Thursday, July 28, 2011

Back to Mary Oliver's Poetry

Geese in flight, Mark Ward in Wayne, flickr photo.

Whenever I think of life and death, which happens, I turn to Mary Oliver, a favorite poet. I thank my cousin Kathy Curro for this; she sent me gifts of Oliver's poetry when I was a PCV in Ukraine. I cherish these books. I keep them next to my bed, to browse through while I’m awaiting sleep, sometimes long in coming. Maybe it's being 71 and awaiting the birth of a new grandson, Michelle's fourth child, any moment now.

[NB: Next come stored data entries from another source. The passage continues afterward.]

First-principles data

[r2SCAN+SOC] WRuIr2 [Amm2]: E_f = -0.34 eV per atom
[PET-OMAD-S (machine-learned potential)] MoCuAl [I4mm]: E_f = -0.03 eV per atom
[DFT-r2SCAN] YCuS2 [P-421m]: E_f = -1.59 eV per atom
[DFT-PBEsol] hexagonal V3GaC2 [P63/mmc, hexagonal]: E_f = -0.61 eV per atom
[r2SCAN+rVV10] monoclinic SnLa2TiO6 [P21/c, monoclinic] (remark: doubtful: it includes the strain energy of another functional's geometry): E_f = -3.10 eV per atom
[DFT-PBEsol] orthorhombic Cs2SiP2 [Ibam, orthorhombic]: E_f = -0.53 eV per atom
[DFT-r2SCAN] Fe2P-type Pt2Ge [P-62m]: E_f = -0.36 eV per atom
[DFT-r2SCAN] CaMg2Y3Te3Se3 [Cm]: E_f = -1.58 eV per atom
[MS1] tetragonal Ba4SbTe2Br [I4/mmm, tetragonal]: E_f = -1.82 eV per atom
[DFT-r2SCAN] orthorhombic Mg5CdTeS2Se3 [Pmm2, orthorhombic]: E_f = -1.27 eV per atom
[DFT-PBEsol] orthorhombic CaZn2GaAl [Imm2, orthorhombic]: E_f = -0.34 eV per atom
[MACE-MPA-0 (machine-learned potential)] triclinic RbAlBr3Cl3 [P1, triclinic]: E_f = -1.35 eV per atom
[rVV10] rhombohedral ordered AlP0.875As0.125 [R3m, rhombohedral] (remark: doubtful: it includes the strain energy of another functional's geometry): E_f = -0.65 eV per atom
[r2SCAN-L] orthorhombic Ba2HfTiRh2P4 [C222, orthorhombic]: E_f = -1.15 eV per atom
[DFT-PBEsol] tetragonal Ti2TaCu [P4/mmm, tetragonal]: E_f = -0.02 eV per atom
[DFT-HSE06] hexagonal Mg2Cu [P63/mmc, hexagonal] (remark: doubtful: it includes the strain energy of another functional's geometry): E_f = -0.04 eV per atom [experimental value: Mg2Cu (Fddd): formation enthalpy = -29 kJ/mol (by calorimetry)]
[DFT-PBEsol] L12 Fe3Pt: E_f = -0.03 eV per atom
[mBEEF] monoclinic ScNbO4 [C2/m, monoclinic] (remark: doubtful: it includes the strain energy of another functional's geometry): E_f = -3.38 eV per atom
[PET-MAD-S 1.6+D3(BJ) (machine-learned potential)] orthorhombic ordered In0.6Al0.4As [Imm2, orthorhombic]: E_f = -0.45 eV per atom
[DFT (LDA)] orthorhombic Ag2ZnSiS2Se2 [Fmm2, orthorhombic]: E_f = -0.43 eV per atom
[SCAN] cubic ZnTiIrGa [F-43m, cubic]: E_f = -0.64 eV per atom
[WC] tetragonal ordered Ga0.2Al0.8P [I-4m2, tetragonal] (remark: doubtful: it includes the strain energy of another functional's geometry): E_f = -0.56 eV per atom
[rev-vdW-DF2] LuIrSi3 [I4mm]: E_f = -0.62 eV per atom
[SCAN] ZrCuGa [P-6m2]: E_f = -0.58 eV per atom
[HSE06+D3(BJ)] monoclinic LiSe8 [C2/m, monoclinic]: E_f = -0.03 eV per atom
[DFT-PBEsol] W3Mo [Pm-3n]: E_f = 0.11 eV per atom
[DFT-HSE06] orthorhombic CdZnHg2STe3 [Amm2, orthorhombic]: E_f = -0.43 eV per atom
[DFT-PBEsol] orthorhombic InGa3As2Sb2 [Amm2, orthorhombic]: E_f = -0.15 eV per atom
[rVV10] monoclinic PdGeTe4 [P2/m, monoclinic] (remark: doubtful: it relaxed to a cell whose proportions differ from the given one's by over 8%): E_f = -0.09 eV per atom
[DFT (LDA)] hexagonal Mg3Sr3As4P2 [P-62m, hexagonal] (remark: doubtful: it includes the strain energy of another functional's geometry): E_f = -0.80 eV per atom
[DFT-HSE06] monoclinic InTaTe4 [P2/c, monoclinic]: E_f = -0.23 eV per atom
[DFT-r2SCAN] orthorhombic Zn3TeS2 [I212121, orthorhombic]: E_f = -0.61 eV per atom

When my mind won’t shut down, I read a Mary Oliver poem, close my eyes, and focus on the images she so joyfully creates with words. She literally paints pictures with words. Art to contemplate, comfort, invigorate. Last night I dreamt I was lying in a pasture of wildflowers at Wildwood Metropark in Toledo, covered with wild grasses and daisies. Getting ready to push up the daisies? Or just recalling Oliver’s images in my sleep?

Messenger By Mary Oliver
My work is loving the world.
Here the sunflowers, there the hummingbird—
equal seekers of sweetness.
Here the quickening yeast; there the blue plums.
Here the clam deep in the speckled sand.
Are my boots old? Is my coat torn?
Am I no longer young, and still half-perfect? Let me
keep my mind on what matters,
which is my work,
which is mostly standing still and learning to be
astonished.
The phoebe, the delphinium.
The sheep in the pasture, and the pasture.
Which is mostly rejoicing, since all the ingredients are here,
which is gratitude, to be given a mind and a heart
and these body-clothes,
a mouth with which to give shouts of joy
to the moth and the wren, to the sleepy dug-up clam,
telling them all, over and over, how it is
that we live forever.

White Flowers By Mary Oliver
Last night in the fields
I lay down in the darkness
to think about death,
but instead I fell asleep,
as if in a vast and sloping room
filled with those white flowers
that open all summer,
sticky and untidy,
in the warm fields.
When I woke
the morning light was just slipping
in front of the stars,
and I was covered
with blossoms.
I don’t know
how it happened—
I don’t know
if my body went diving down
under the sugary vines
in some sleep-sharpened affinity
with the depths, or whether
that green energy
rose like a wave
and curled over me, claiming me
in its husky arms.
I pushed them away, but I didn’t rise.
Never in my life had I felt so plush,
or so slippery,
or so resplendently empty.
Never in my life
had I felt myself so near
that porous line
where my own body was done with
and the roots and the stems and the flowers
began.

Wild Geese (an all-time favorite poem)
You do not have to be good.
You do not have to walk on your knees
For a hundred miles through the desert repenting.
You only have to let the soft animal of your body
love what it loves.
Tell me about despair, yours, and I will tell you mine.
Meanwhile the world goes on.
Meanwhile the sun and the clear pebbles of the rain
are moving across the landscapes,
over the prairies and the deep trees,
the mountains and the rivers.
Meanwhile the wild geese, high in the clean blue air,
are heading home again.
Whoever you are, no matter how lonely,
the world offers itself to your imagination,
calls to you like the wild geese, harsh and exciting—
over and over announcing your place
in the family of things.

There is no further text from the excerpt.